Led by Mechanical Engineering Professor Russ Westphal, left, a recent Boundary Layer Data System project team includes undergraduate and graduate engineering students Andrew Elliott, Julia Roche, Thomas Niemisto, Paul Kujawa, Jakob Graf and Winthrop Townsend.
Several students who worked on the project in the past have gone on to work in the aerospace industry.
Brittany Kinkade, who earned a masters degree in mechanical engineering, worked on the BLDS for two years, during which her interest in aerospace engineering grew. Now she works as a wind tunnel test engineer for an aerospace company in Los Angeles.

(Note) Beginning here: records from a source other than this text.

First-principles data

Ti2PtCuIn2 (P-6m2, No. 187); HSE06 hybrid DFT; density of states within about 0.2 eV of the Fermi level 0.533 states/eV per atom
MgZnSSe (Cc); PET-OMAD-S (machine-learned potential); volume 22.5 Å³/atom
LiNaNb2S6 (Pmm2); DFT (PBEsol); calculated smallest direct gap 0.311 eV
Zn3CdAt8 (P-3m1, No. 164); HISS+SOC (remark: doubtful: it includes the strain energy of another functional's geometry); energy of mixing from CdAt2 and ZnAt2 in the P-3m1 structure 4.274 meV/atom
Yb3LuCo8 (P-4m2, No. 115); DFT (PBEsol) (remark: doubtful); mean distance to the nearest neighbour 2.602 Å; lattice constant a 4.946 Å; lattice constant c 6.993 Å; mean distance from Yb to its 16 nearest neighbours 2.933 Å; mean distance from Lu to its 16 nearest neighbours 2.927 Å
Ti2WNi (P4/mmm, No. 123); DFT (PBEsol); volume 14.4 Å³/atom
Ca2AgIn (P4/mmm, No. 123); DFT (PBEsol); volume 25.8 Å³/atom
ZnCuP2O7 (P1, No. 1); SevenNet-l3i5 (machine-learned potential); bulk modulus 78 GPa
Cs3TlF4 (R3m, No. 160), under biaxial strain of -1% in the (0001) plane; r2SCAN meta-GGA; lowest optical phonon at the zone centre (negative if imaginary) 34.37 cm⁻¹
TlMgYCl6 (P312); vdW-DF2; lowest optical phonon at the zone centre (negative if imaginary) 33.09 cm⁻¹
bcc sulfur hexafluoride (Im-3m, No. 229), pressure: 2 GPa; r2SCAN+D3(BJ) (remark: without LO-TO splitting); highest zone-center phonon 880 cm-1
YSi2TaS8 (I-4m2); HSE06 hybrid DFT; calculated band gap 1.75 eV
VTaCN (P-6m2, No. 187); r2SCAN meta-GGA; formation energy -0.82 eV/atom
HfFe5S6 (P-31m, No. 162); rSCAN (remark: not the ground state; doubtful: the run may have ended in a false, metastable or unconverged electronic or spin state); magnetic moment 1.04 μB/atom
AlB2PAs2 (Imm2, No. 44); HSE06 hybrid DFT; calculated smallest direct gap 2.043 eV; hole mass (harmonic mean over directions) 0.267 m_e
Ti2WAl (P4/mmm, No. 123); rMS-RPBEl; volume 16.2 Å³/atom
First-principles data

Mg2Pd3Cu3 (Pmmm), Ag at the Cu position (AgCu) (next to 4 Cu, 4 Mg and 4 Pd), 1 in 12 / PBEsol / substitution energy -0.12 eV
Ge2Si5C5 (P3m1), Ga at the Si position (GaSi) (site 3 of 5), 1 in 20 / r2SCAN / substitution energy -0.16 eV
CsZnAs (C2/m), P at the As position (PAs), 1 in 12 / r2SCAN / substitution energy 0.14 eV
CaAl2Se4 (Cccm), Si at the Al position (SiAl), 1 in 12 / r2SCAN+D4 / substitution energy 3.00 eV
MgSnIn4S8 (R3m), Hg at the In position (HgIn) (6-fold site), 1 in 8 / HSE06 (remark: doubtful: it includes the strain energy of another functional's geometry) / substitution energy 1.16 eV
SnGe5 (Pmm2), P at the Ge position (PGe) (site 4 of 7), 1 in 20 / r2SCAN+SOC / substitution energy 0.57 eV
stannite-type copper zinc tin selenide, Ge at the Se position (GeSe), 1 in 16 / SG4 (remark: doubtful: it includes the strain energy of another functional's geometry) / substitution energy 1.87 eV
LiCuIn2Se4 (I-42m), Cd substituting for In, 1 in 8 / HSE06 (remark: doubtful: it includes the strain energy of another functional's geometry) / substitution energy 1.27 eV
tetragonal barium molybdate(VI), Rh at the Mo position (RhMo), 1 in 4 / HSE06 / substitution energy 8.58 eV
Al3B5P5As3 (P3m1), Ti at the Al position (TiAl) (site 2 of 3), 1 in 9 / MACE-MPA-0 (machine-learned potential) / substitution energy -0.20 eV
HfCoSi (P4/nmm), Ni at the Co position (NiCo), 1 in 8 / PET-OMat-S (machine-learned potential) / substitution energy 0.08 eV
AgIn6Au5Sn3 (P1), Bi substituting for In (site 1 of 6), 1 in 12 / HSE06 / substitution energy 0.57 eV
Sr2SnO4 (distrontium stannate) (P4_2/ncm), W at the Sn position (WSn), 1 in 4 / PBEsol / substitution energy 0.36 eV
In3PAs2 (P2_1), Sn at the In position (SnIn) (site 2 of 3), 1 in 12 / HSE06 (remark: doubtful: it includes the strain energy of another functional's geometry) / substitution energy 1.32 eV
SnPtS3Te (Cm), Bi at the Te position (BiTe) (site 1 of 2), 1 in 4 / HSE06+D3(BJ) (remark: doubtful: it includes the strain energy of another functional's geometry) / substitution energy 0.40 eV
α-rhombohedral elemental boron, Cr at a substitutional site (CrB) (7-fold site), 1 in 48 / PET-OMat-S (machine-learned potential) / substitution energy 2.31 eV
In7GaAs8 (P2), Sn substituting for As (site 4 of 4), 1 in 16 / HSE06 (remark: doubtful) / substitution energy 1.84 eV
Ba3SrTa2O9 (P-3m1), H at the O position (HO) (6-fold site), 1 in 27 / SOGGA (remark: doubtful: it includes the strain energy of another functional's geometry) / substitution energy 5.14 eV
CdZn5Se3Te3 (Cm), Li at the Zn position (LiZn) (site 3 of 5), 1 in 15 / PET-MAD-S 1.6 (machine-learned potential) / substitution energy -0.53 eV
Mg6PtGa2 (P31m), In at the Mg position (InMg) (13-fold site), 1 in 36 / optPBE-vdW (remark: doubtful: it includes the strain energy of another functional's geometry) / substitution energy 0.26 eV
ScTe (scandium monotelluride) (P6_3/mmc), Bi at the Sc position (BiSc), 1 in 16 / LDA (remark: doubtful: it includes the strain energy of another functional's geometry) / substitution energy 3.95 eV
TiRh3 (Pm-3m), Re at the Ti position (ReTi), 1 in 8 / optB88-vdW (remark: doubtful: it includes the strain energy of another functional's geometry) / substitution energy 1.69 eV
Ti5Si3 (pentatitanium trisilicide) (P6_3/mcm), Na at the Si position (NaSi), 1 in 12 / PBEsol / substitution energy 5.84 eV
Rb2MgZn2Se4 (C2/m), Ca at the Mg position (CaMg), 1 in 4 / HSE06 / substitution energy -1.58 eV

[r2SCAN] Ti2Fe3Si (P63/mmc): interband ε2 (0.5 eV) = 84, interband ε2 (0.75 eV) = 51, interband ε2 (1 eV) = 46, interband ε2 (1.25 eV) = 40, interband ε2 (1.5 eV) = 33, interband ε2 (2 eV) = 28
[r2SCAN] Rh4Si3As (Pm): volume = 14 Å³ per atom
Calculated properties

yttrium scandium indium nitride YScIn2N4 [I4/mmm, No. 139], at 8 GPa / PET-OMAD-S (machine-learned potential) / atomic volume 12.2 Å3/atom
LiRuBr6 [R-3] / MS2 (remark: not the ground state; doubtful: it includes the strain energy of another functional's geometry) / formation energy per atom -0.59 eV/atom
lead tin zinc sulfide PbSn2ZnS4 [Cm, No. 8], (100) biaxial strain, ε = -3% / PBEsol (remark: doubtful) / ε_∞ (isotropic average) 13.49 / long-wavelength refractive index n_∞ averaged over polarisation directions 3.673
CrB-type YGe, (001) biaxial strain, ε = -1.6% / rSCAN / atomic volume 22.2 Å3/atom
intermetallic VPtAl2 [P4/mmm, No. 123] / r2SCAN+SOC / atomic volume 14.1 Å3/atom
francium rhodium fluoride Fr2RhF5 [P4/mmm, No. 123], (001) biaxial strain, ε = -1% / PBEsol / softest optical mode frequency at q = 0 (negative if unstable) -89.07 cm⁻¹
greenockite (CdS), uniaxial strain ∥ [1-100]: -1% / Stillinger-Weber (force field) / atomic volume 24.7 Å3/atom [lab value: unstrained CdS (P63mc): volume = 25.12 Å³/atom (diffraction)]
SrNb2Cu2 [I4/mmm] / r2SCAN+SOC / formation energy per atom 0.34 eV/atom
Calculated properties

Q: What does TM give for ordered Ga0.75Al0.25P0.5As0.5 [Fmm2]?
A: The volume is 21.3 Å³/atom.

Task: estimate the r2SCAN+rVV10 result for Ga2Al4N5P [P3m1] (+0.75% biaxial strain in the (11-20) plane).
Answer: volume 12.1 Å³/atom

Q: What does HSE06 give for Bi3 Ca2 Cd2 K4 Sb1 [Fmm2]?
A: The volume is 36.4 Å³/atom.

Task: estimate the LDA result for Ga2AlBAs4 [P-42m].
Answer: volume 19.8 Å³/atom

Task: estimate the PBEsol+D3(BJ) result for Cu1 F2 K1 [I-42d] (remark: doubtful: it relaxed to a cell whose proportions differ from the given one's by over 8%).
Answer: volume 14.4 Å³/atom

Q: What does EAM (force field) give for Au4 Ti1 [I4/m] (+2.4% (110) biaxial strain)?
A: The volume is 17.6 Å³/atom.

Experimentally, O2 Ti1 (P42/mnm) has a volume of 10.41 Å³/atom (diffraction).
Task: estimate the HSE06 result for O2 Ti1 [P2_1/c].
Answer: volume 23.9 Å³/atom

Task: estimate the r2SCAN result for Ag1 Pd2 Sr2 [Immm].
Answer: volume 24.4 Å³/atom

Experimentally, LaCo2Si2 (I4/mmm) has a volume of 16.27 Å³/atom (diffraction).
Task: estimate the HISS result for ThCr2Si2-type LaCo2Si2 [I4/mmm].
Answer: volume 15.6 Å³/atom

Task: estimate the GAM result for Ta3Ga4 [Immm].
Answer: volume 16.3 Å³/atom

In experiments on O1 Pb1 (P4/nmm), the volume is 19.83 Å³/atom (295 K, diffraction).
Q: What does r2SCAN+rVV10 give for O1 Pb1 [Pnma]?
A: The volume is 18.8 Å³/atom.

Task: estimate the PET-MAD-S 1.6 (machine-learned potential) result for I3 In1 Sn1 [C2/m].
Answer: volume 42.0 Å³/atom

Task: estimate the PBEsol result for ordered Al0.5Sc0.5N [C2/m] (-1.5% (100) biaxial strain).
Answer: volume 9.6 Å³/atom

Q: What does HISS give for N5 Ta4 W1 [P-6m2]?
A: The volume is 10.4 Å³/atom.

Task: estimate the PBEsol result for Al1 Ir1 Ni1 Ta1 [R3m].
Answer: volume 14.2 Å³/atom

Q: What does HSE06+D3(BJ) give for ordered AuBr0.5I0.5 [P-42_1m] (uniaxial strain ∥ [110]: +1%) (remark: doubtful: it relaxed to a cell whose proportions differ from the given one's by over 8%)?
A: The volume is 29.0 Å³/atom.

“Dr. Westphal’s program really opened my eyes to the wind tunnel testing realm, and I learned so much through him and other students involved that I wouldn’t have normally learned through my coursework,” she said.
Ryan Murphy, who worked on the project from 2014-2015, still keeps in touch with Westphal and some of the other BLDS students and works as an aerospace structures engineer for the United States Air Force.
“Working with Dr. Westphal prepared me for my current position by strengthening my ability to innovate and push the edge of the envelope,” he said.
While the design for the BLDS froze in 2009, technology has advanced in microcontrollers, wireless communications, low-power electronics and digital sensors.
“So the challenge now is to exploit the advantages that these advances enable to create an all-new next generation BLDS,” Westphal said.
His team has assembled a proof-of-concept prototype of the next generation of BLDS – called BLDS-M (modular) and is seeking support to build out the concept in a collaboration with the Cal Poly Autonomous Flight Lab.
“The compact, modular nature of the next-gen BLDS devices can enable flight test measurements on small unmanned aircraft systems (UAS) that are impractical today, enhancing the performance of future UAS,” said Aaron Drake, an aerospace engineering professor, who directs the Autonomous Flight Lab. “Also, the availability of UAS here at Cal Poly will allow more rapid testing of BLDS devices in flight, leading to more opportunities to involve students in exciting engineering work and accelerating the development of the next-gen BLDS.”